Would it be possible to produce this graph with the v8 of the
patchset?

> > However, your test is at 3333 Hz (well, minus overheads).
> > I did the same as you. And was surprised to confirm
> > your power findings. In my case package power goes from
> > ~8.6 watts to ~7.3 watts with idle state 4 (C6) disabled.
> >
> > I am getting different residency times than you though.
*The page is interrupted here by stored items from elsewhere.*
DFT results

## orthorhombic PdAuSn₈ (space group C222), (001)-plane biaxial strain: -1.5%
DFT-PBEsol results
direction-averaged in-plane stress σ_ip (positive for tension): -1.717 GPa

## monoclinic Ge₈SSe₄Te₃ (space group Pm)
DFT (LDA) results
harmonic mean of the directional hole effective masses: 0.568 m_0

## rhombohedral GeSiN₂ (space group R3m), (0001)-plane biaxial strain: -2%
PBE+D3(BJ) results
energy difference ΔE with respect to the unstrained lattice: 14.97 meV atom⁻¹
direction-averaged in-plane stress σ_ip (positive for tension): -9.319 GPa

## monoclinic YInGa₄Al₂N₈ (space group Pm), uniaxial strain ∥ [100]: -2.4%
GLLB-SC results
electron effective mass m*: 0.23 m_0

## cubic Mo₂Ru (space group Fm3̄m)
DFT-PBE results
mass density: 9.123 g/cm^3
average nearest-neighbor distance: 2.587 angstrom
a-axis lattice constant: 5.975 angstrom
average of the 8 shortest interatomic distances from the Ru site: 2.587 angstrom

## trigonal VSe₂ (vanadium diselenide) (space group P3̄m1), (0001)-plane biaxial strain: +0.75%
PBE+D3(BJ) results
perpendicular strain ε_⊥ along the (0001) normal: -0.573 %

## In2GaAlO6 (space group P-6m2)
rSCAN results
remark: doubtful: it includes the strain energy of another functional's geometry
enthalpy of formation: -2.3 eV per atom

## BiSbTe3, sheet, +3% biaxial strain in its plane
PET-OMAD-S (machine-learned potential) results
remark: without LO-TO splitting
highest phonon wavenumber at q = 0 (without LO–TO splitting): 158 1/cm

## monoclinic SrZrC₄ (space group C2/m)
DFT-PBE results
remark: without LO-TO splitting
highest phonon wavenumber at q = 0 (without LO–TO splitting): 1613 1/cm

## orthorhombic NaOH (sodium hydroxide) (space group Pbcm)
SevenNet-l3i5+D3(BJ) (machine-learned potential) results
enthalpy of formation: -1.4 eV per atom
experiment: NaOH (α, Cmcm): formation enthalpy -426.6 kJ/mol (298 K)

## monoclinic ZrTi₃O₈ (space group P2), uniaxial strain ∥ [001]: +0.8%
GFN1-xTB (tight binding) results
cell volume per atom: 10 Å³ per atom

## B2 LaIn
DFT (LDA) results
bulk modulus B: 59 GPa

## Sc5AlN6 (space group C2/m)
DFT-PBEsol results
cell volume per atom: 11 Å³ per atom

## beta-CoGa
DFT-PBEsol results
enthalpy of formation: -0.3 eV per atom
experiment: formation enthalpy -71 kJ/mol, or -0.37 eV/atom (B2)

## cubic TiSiO₄ (titanium orthosilicate) (space group F4̄3m), (001)-plane biaxial strain: -0.75%
DFT-PBE results
remark: without LO-TO splitting
highest phonon wavenumber at q = 0 (without LO–TO splitting): 1059 1/cm

## rhombohedral ZnMn₃O₇ (space group R3̄), (0001)-plane biaxial strain: +2%
DFT-PBE results
maximum spin magnetic moment on a single atom: 2.974 μ_B

## hexagonal barium zirconium selenide (space group P6₃/mmc), at a pressure of 3 GPa
DFT-HSE06 results
remark: doubtful: the k-points may have missed a band edge, or a crossing of bands
calculated E_g: 0.2 eV

## rutile HfO2 (space group P42/mnm)
DFT-PBEsol results
remark: doubtful
static dielectric constant κ: 26
experiment: HfO2 (phase not stated): static permittivity 25 (gate dielectric)

## trigonal TaMoN₂ (space group P3m1), uniaxial strain ∥ [0001]: +0.5%
DFT-r2SCAN results
cell volume per atom: 10 Å³ per atom

## cubic CsCdF₃ (cesium cadmium fluoride) (space group Pm3̄m), cell parameters taken from CsPbF₃
DFT (LDA) results
calculated minimum direct band gap: 3.276 eV

## monoclinic HfZr₅N₆ (space group C2/m)
PET-OMAD-S (machine-learned potential) results
remark: without LO-TO splitting
highest phonon wavenumber at q = 0 (without LO–TO splitting): 540 1/cm

## orthorhombic BaPbZr₂O₆ (space group Amm2)
DFT-r2SCAN results
remark: doubtful: it includes the strain energy of another functional's geometry
enthalpy of formation: -3.2 eV per atom

## GeSi2O6 (space group C222)
DFT-PBEsol results
enthalpy of formation: -2.5 eV per atom

## body-centered cubic vanadium, at a pressure of 20 GPa
r²SCAN+rVV10 results
cell volume per atom: 12 Å³ per atom
experiment: V (Im-3m) at ambient pressure: volume 13.88 Å³/atom (diffraction)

First-principles data

At the hybrid DFT (HSE06) level, K2ZnSiTe4 (space group #15) shows a computed Eg of 1.77 eV.

According to r2SCAN+rVV10, BeSiAsP (space group Cc) has a cell volume per atom of 17.6 A^3/atom.

At the DFT (r2SCAN) level, Ag2InAlSe4 (space group #82) shows a crystallographic density Dx of 5.31 g cm⁻³, an energy relative to competing phases of 1 meV/atom and a cohesive energy (E_coh) of 3.37 eV/atom.

According to DFT (r2SCAN), monoclinic Cu2SiS3 has a shear modulus of 39 GPa and a modulus of elasticity of 103 GPa.

At the DFT (r2SCAN) level, Hf2Be3 (space group #63) (remark: the magnetic order is undecided) shows a total magnetic moment per atom of 0.09 Bohr magnetons per atom.

At the r2SCAN+rVV10 level, berndtite (tin(IV) sulfide) (space group #164) shows a formation enthalpy of -0.52 eV/atom. As measured, SnS2 (P-3m1) has a formation enthalpy of -40 kcal/mol, or -0.578 eV/atom (298 K).

According to DFT (r2SCAN), Ti5CuBi3 (space group #193) has a cell volume per atom of 18.7 A^3/atom.

According to r2SCAN+DMFT at 600 K, Ba2Ru3O10 (space group #12) (double counting: following, bands: r2scan, kelvin: 600) has a share of the density of states projected onto magnetic ions at the poorer gap edge in dynamical mean-field theory (0 if there is no gap or a wide band sets it) of 0.00 %.

At the r2SCAN+rVV10 level, NaSrBr3 (space group #148) shows an incompressibility of 21 GPa.

At the a fit to the RPA's screening (on r2SCAN's bands) level, Li5NbO5 (space group #12) shows a screening parameter of 1.34 Å⁻¹.

At the r2SCAN+U level, CuCrO2 (copper(I) chromite) (space group #194) shows a formation enthalpy of -1.76 eV/atom. In the lab, CuCrO2 (delafossite 3R, R-3m) shows a formation enthalpy of -670.8 kJ/mol (powder, 298 K, third-law analysis of literature emf data with measured heat capacity).

At the r2SCAN+U level, FeVSbO6 (space group P42nm) shows a crystallographic density Dx of 5.63 g cm⁻³ and an energy relative to competing phases of -3 meV/atom.

According to r2SCAN+rVV10, AgAlSnTe4 (space group #82) has a shear modulus of 15 GPa and a modulus of elasticity of 39 GPa.

At the DFT (r2SCAN) level, the (211) surface plane of Tb4Rh7Sb6 (space group #229) shows a work function Φ of 3.78 eV.

According to DFT (r2SCAN), the (001) surface plane of CoGa3 (space group #136) (no spin) has a surface energy per unit area of 1.18 J/m2.

At the DFT (r2SCAN) level, the (0001) surface of KGeP (space group P63mc) shows a surface energy per unit area of 0.50 J/m2.

According to DFT (r2SCAN), the (110) surface plane of Sc3HgN (space group #221) has a work function Φ of 2.64 eV.

At the r2SCAN+rVV10 level, BaInAlTe4 (space group I222) shows a cell volume per atom of 36.2 A^3/atom.

At the DFT (r2SCAN) level, LaNbSi (space group #129) shows a total magnetic moment per atom of 0.00 Bohr magnetons per atom.

At the DFT (r2SCAN) level, Pr3Ta2N6 (space group #139) (remark: 4f levels left out) shows a computed Eg of 0.00 eV.

At the DFT (r2SCAN) level, SrZn(CO3)2 (space group #148) shows a cell volume per atom of 11.6 A^3/atom.

At the hybrid DFT (HSE06) level, Ag2BeSiSe4 (space group I-4) shows a computed minimum direct band gap of 2.44 eV.

According to r2SCAN+rVV10, Sr4Sb2O (space group #139) has a crystallographic density Dx of 4.35 g cm⁻³, an energy relative to competing phases of 303 meV/atom and a cohesive energy (E_coh) of 3.86 eV/atom.

According to DFT (PBEsol), CoGa4Al (space group #140) has a crystallographic density Dx of 6.65 g cm⁻³, an energy relative to competing phases of 6 meV/atom and a total DOS at the Fermi energy of 0.46 per eV per atom.

According to DFT (r2SCAN), the (201) surface plane of RuNbO4 (space group #12) has a surface energy per unit area of 0.94 J/m2.

According to DFT (r2SCAN), Tl2BaO2 (space group R-3m) has a formation enthalpy of -1.51 eV/atom.

At the derived from r2SCAN and from the RPA on formation and cohesion (on r2SCAN's orbitals) level, Rh6Pb2B (space group #225) shows a RPA heat of formation per unit volume of 2.01 kJ/cm³.

According to DFT (r2SCAN), CuGePSe (space group #160) has a crystallographic density Dx of 5.02 g cm⁻³, an energy relative to competing phases of 24 meV/atom, a cohesive energy (E_coh) of 3.62 eV/atom and a total DOS at the Fermi energy of 0.12 per eV per atom.

At the hybrid DFT (HSE06) level, Ti2Si2O7 (space group #12) shows a cell volume per atom of 11.0 A^3/atom.

According to DFT (r2SCAN), the (110) surface plane of K2SiN2 (space group #122) has a surface energy per unit area of 0.72 J/m2.

According to DFT (r2SCAN), ScMo2O6 (space group P21/c) has a formation enthalpy of -2.58 eV/atom.

According to r2SCAN+rVV10, CaSnF6 (space group #148) has an incompressibility of 19 GPa.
Computed values

With PBE0-D3(BJ)//ωB97X-D3(BJ), we obtain for the pre-reaction complex for the gas-phase abstraction reaction Al(CH3)2Cl + Cl → Al(CH2)(CH3)Cl + HCl (in the doublet electronic state) (remark: not checked against measurements) an enthalpy change from the free reactants at 298 K of -192.6 kJ/mol.

With PBE0-D3(BJ)//ωB97X-D3(BJ), we obtain for the pre-reactive complex in the gas-phase reaction of MoOCl4 with Si(OOH)(OSiH3)3 to form MoO(OOSi(OSiH3)3)Cl3 and HCl (singlet; second reactant: a molecular model of a hydroperoxide; surface modeled: silica) (remark: not checked against measurements) an enthalpy change from the free reactants at 298 K of -54.7 kJ/mol.

Calculations on an intermediate minimum on the potential energy surface for the gas-phase ligand exchange ScCl3 + BH3 → ScHCl2 + BH2Cl (total spin 0, having both the existing and the new bonds) with PBE0-D3(BJ)//ωB97X-D3(BJ) (remark: not checked against measurements) yield an enthalpy change from the free reactants at 298 K of -127.5 kJ/mol.

With PW6B95-D3(BJ)//ωB97X-D3(BJ), we obtain for the product-side complex on the gas-phase ligand-exchange pathway from Al(CH3)2Cl + SiCl4 to Al(CH3)Cl2 + SiCl3CH3 (spin singlet) (remark: not checked against measurements) an enthalpy change from the free reactants at 298 K of -126.0 kJ/mol.

With r2SCAN-D4//ωB97X-D3(BJ), we obtain for the product-side complex on the gas-phase ligand-exchange pathway from CoCl2 + Al(CH3)3 to Co(CH3)Cl + Al(CH3)2Cl (spin-3/2 state) (remark: not checked against measurements) an enthalpy change from the free reactants at 298 K of -157.4 kJ/mol.

Calculations on the product complex of the gas-phase ligand exchange Ru(Me-amd)2(CO)2 + Al(CH3)3 → Ru(Me-amd)(CH3)(CO)2 + Al(Me-amd)(CH3)2 (singlet; Me-amd: N,N'-dimethylacetamidinate) with r2SCAN-D4//ωB97X-D3(BJ) (remark: not checked against measurements) yield an enthalpy change from the free reactants at 298 K of -179.8 kJ/mol.

Calculations on the product complex of the gas-phase reaction Mo(N(CH3)2)4 + HOSiH2OSiH2OH → Mo(OSiH2OSiH2OH)(N(CH3)2)3 + HN(CH3)2 (singlet; second reactant: a molecular model of a pair of neighbouring silanols; surface modeled: silica) with PW6B95-D3(BJ)//ωB97X-D3(BJ) (remark: not checked against measurements) yield an enthalpy change from the free reactants at 298 K of -100.4 kJ/mol.

Calculations on the pre-reaction complex for the gas-phase reaction NH3 + Si(O)(OSiH3)2 → Si(OH)(NH2)(OSiH3)2 (singlet; second reactant: a molecular model of a silanone, which is an Si=O; surface modeled: silica) with PW6B95-D3(BJ)//ωB97X-D3(BJ) (remark: not checked against measurements) yield an enthalpy change from the free reactants at 298 K of -131.6 kJ/mol.

With ωB97M-V//ωB97X-D3(BJ), we obtain for the exit-channel complex of the gas-phase InCl3 + SiH3 → InCl2 + SiH3Cl abstraction (in the doublet electronic state) (remark: not checked against measurements) an enthalpy change from the free reactants at 298 K of -130.1 kJ/mol.

With ωB97M-V//ωB97X-D3(BJ), we obtain for an intermediate of the gas-phase ligand exchange Co(acac)2 + AlH3 → CoH(acac) + AlH2(acac) (quartet, with both the old and the new bonds; acac: acetylacetonate) (remark: not checked against measurements) an enthalpy change from the free reactants at 298 K of -133.6 kJ/mol.

With PBE0-D3(BJ)//ωB97X-D3(BJ), we obtain for the reactant complex of the gas-phase ligand exchange Rh(acac)3 + AlH3 → RhH(acac)2 + AlH2(acac) (singlet; acac: acetylacetonate) (remark: not checked against measurements) an enthalpy change from the free reactants at 298 K of -92.2 kJ/mol.

With PBE0-D3(BJ)//ωB97X-D3(BJ), we obtain for the reactant complex of the gas-phase protolysis Al(CH3CH(CH3)O)(CH3)2 + HCl → Al(CH3)2Cl + CH3CH(CH3)OH (spin singlet) (remark: not checked against measurements) an enthalpy change from the free reactants at 298 K of -37.5 kJ/mol.

With PBE0-D3(BJ)//ωB97X-D3(BJ), we obtain for the product-side complex on the gas-phase ligand-exchange pathway from TaI5 + Al(CH3)3 to Ta(CH3)I4 + Al(CH3)2I (spin singlet) (remark: not checked against measurements) an enthalpy change from the free reactants at 298 K of -103.1 kJ/mol.

With PBE0-D3(BJ)//ωB97X-D3(BJ), we obtain for the product complex of the gas-phase ligand exchange ZrF4 + Al(CH3)2Cl → ZrClF3 + Al(CH3)2F (singlet) (remark: not checked against measurements) an enthalpy change from the free reactants at 298 K of -132.5 kJ/mol.

Calculations on the reactant complex for the gas-phase reaction of Si(CH3)3(OCH3) with B(OH)(OSiH3)2 to give Si(CH3)3(OB(OSiH3)2) and CH3OH (singlet; second reactant: a molecular model of boron's hydroxyl; surface modeled: silica) with PW6B95-D3(BJ)//ωB97X-D3(BJ) (remark: not checked against measurements) yield an enthalpy change from the free reactants at 298 K of -32.4 kJ/mol.

With PBE0-D3(BJ)//ωB97X-D3(BJ), we obtain for the reactant complex of the gas-phase abstraction Ir(MeCp)(cod) + H → Ir(cyclo[C(CH2)CHCHCHCH])(cod) + H2 (doublet; cod: 1,5-cyclooctadiene) (remark: not checked against measurements) an enthalpy change from the free reactants at 298 K of -0.8 kJ/mol.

> > I also observe different overheads between idle state 4
> > being disabled or not. i.e. my actual loop frequency
> > drops from ~2801 Hz to ~2754 Hz.
> >
> > Example residencies over the previous minute:
> >
> > Idle state 4 (C6) disabled (seconds):
> >
> > Idle state 0: 0.001119
> > Idle state 1: 0.056638
> > Idle state 2: 13.100550
> > Idle state 3: 446.266744
> > Idle state 4: 0.000000
> >
> > Idle state 4 (C6) enabled (seconds):
> >
> > Idle state 0: 0.034502
> > Idle state 1: 1.949595
> > Idle state 2: 78.291793
> > Idle state 3: 96.467974
> > Idle state 4: 286.247524
>
> Now, with kernel 4.16-rc6 and V8 of the patch set and the poll fix
> I am unable to measure the processor package power difference
> between idle state 0 enabled or disabled (i.e. it is in the noise).
> also the loop time changes (overhead changes) are minimal. However,
> the overall loop time has dropped to ~2730 Hz, so there seems to be
> a little more overhead in general.
>
> I increased my loop frequency to ~3316 Hz. Similar.
>
> I increased my loop frequency to ~15474 Hz. Similar.
> Compared to a stock 4.16-rc6 kernel: The loop rate dropped
> to 15,209 Hz and it (the stock kernel) used about 0.3 more
> watts (out of 10.97, or ~3% more).

So do you prefer v6 or v8? I guess the former?